Healthy Side #1:
Our freshly made salsa using lime&cilantro diced tomatoes, black beans, corn, onion, and a little brown sugar (it was too spicy). (kids don't eat this, but A eats corn)
Healthy Side #2:
We usually have a smoothie with vanilla yogurt, frozen strawberries and peaches or bananas.
A didn't like enchilada, which made I eat it right up (she likes to be A's opposite) and O doesn't usually eat anything but dessert. R didn't get seconds which is a bad sign, and I did. So this is an Erin meal.
Quick and Easy Green Chile Chicken Enchilada Casserole
- 2-4 skinless, boneless chicken breast halves
- garlic salt to taste
- 4-6 tortillas, torn in half
- 1 (28 ounce) can green chile enchilada sauce
- 2 cups shredded Monterey Jack cheese
- 2/3 c reduced fat sour cream
- Preheat oven to 350 degrees F (175 degrees C). Lightly grease a medium baking dish.

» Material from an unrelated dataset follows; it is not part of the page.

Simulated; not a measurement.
{"formula": "RbTaV2O8", "space_group": "Pnma", "property": "refractive index and optical absorption", "method": {"name": "r²SCAN by independent particles, moved to HSE06's gap, without excitons, local fields, phonons or spin–orbit coupling", "program": "dft", "known_error": "In our tests on 54 crystals with direct gaps over 1.2 eV, it missed the refractive index measured below the gap by 3% on average, while Abbe numbers were about a quarter too high, and absorption near the edge was often only half the measured."}, "notes": ["The onsets share the error of HSE06's gap. In our tests on 35 oxides of early transition metals to which it gave over 4 eV, HSE06's gap was always wider than the measured one, mostly an edge of absorption, by 1.0 eV on average.", "Coordinates of k are in the reciprocal axes of the conventional cell.", "The remaining notes are on the crystal's structure and ground state.", "In a chromate or an alkali metal's vanadate, the gap in r²SCAN can be too wide, as four were by 15 to 23% in our tests."], "structure": {"cell": {"a": 14.904, "b": 5.595, "c": 9.088}, "sites": [["Rb", "4c", 0.1108, 0.25, 0.0562], ["Ta", "4c", 0.16, 0.25, 0.5033], ["V", "4c", 0.3362, 0.25, 0.2476], ["V", "4c", 0.4388, 0.25, 0.816], ["O", "4c", 0.0386, 0.25, 0.5866], ["O", "4c", 0.282, 0.25, 0.4193], ["O", "4c", 0.4427, 0.25, 0.2739], ["O", "4c", 0.4573, 0.25, 0.6405], ["O", "8d", 0.1241, 0.0035, 0.3601], ["O", "8d", 0.1957, 0.0014, 0.6469]], "relaxed_in": "r²SCAN", "starting_structure": "a calculated one from the Materials Project"}, "values": {"refractive_index_at_long_wavelengths": 1.99, "electronic_permittivity": 3.95, "refractive_index_at_589_nm": 2.05, "refractive_index_at_589_nm_by_polarisation": {"along a": 2.05, "along b": 2.04, "along c": 2.06}, "birefringence_at_long_wavelengths": 0.028, "birefringence_at_589_nm": 0.025, "abbe_number": 21, "onset_of_direct_absorption_at_1_per_μm_eV": 4.45, "onset_above_band_gap_eV": 0.13, "onset_of_direct_absorption_at_10_per_μm_eV": 4.55, "direct_absorption_at_589_nm_per_μm": 0, "efficiency_of_an_ideal_solar_cell_0.5_μm_thick_by_direct_absorption_percent": 0.0}, "ground_state": {"method": "r²SCAN", "program": "dft", "energy_above_hull_meV_per_atom": 0, "magnetic_order": "none"}, "notes_on_the_results": {"notes": ["Every transition is moved up by 1.09 eV, which makes the least direct gap 4.34 eV, as in HSE06. That is also its band gap, to within 0.02 eV.", "The transition across r²SCAN's least direct gap, at a point near k = (0.04, 0.25, 0.08), is forbidden or nearly so: its Kane energy 2|p|²/m is under 0.01 eV. The first transition at that point whose mean Kane energy is 1 eV or more lies 0.92 eV higher.", "Some polarisation reaches 1 per μm at 4.42 eV, and at 4.51 eV all of them do, a spread of 0.09 eV. By axis, it is first reached at 4.51 eV along a, 4.46 eV along b and 4.42 eV along c.", "Up to 11 eV, the mean ε₂, smoothed by 0.1 eV, has peaks of 6.2 at 5.5 eV and 6.0 at 6.4 eV."]}, "run_times": {"this_property": ["HSE06 single point with band energies (48 atoms, 8 k-points, bands at 6 k-points): 84 s on 32 vCPUs (Intel Xeon).", "r²SCAN single point with independent-particle optics (48 atoms, 30 k-points, 407 bands, k·p interpolation between the k-points): 3.5 min on 16 vCPUs (Intel Xeon).", "r²SCAN single point with independent-particle optics (48 atoms, 30 k-points, 1 k-point for the optics, 138 empty bands): 54 s on 16 vCPUs (Intel Xeon).", "Together these used 1.9 vCPU-hours."]}}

- Cook chicken. I usually cook it in the crockpot with salsa and then shred.
- Pour about 1/2 inch enchilada sauce in the bottom of a medium baking dish, and arrange 6 tortillas in a single layer. Top with 1/2 the chicken, 1/3 cheese, 1/2 the sour cream, and 1/3 of the remaining enchilada sauce. Repeat. Coat remaining tortillas thoroughly with remaining enchilada sauce, and arrange on top of the layers. Sprinkle with remaining cheese, and top with any remaining enchilada sauce
- Cover, and bake 30 minutes in the preheated oven. Cool slightly before serving.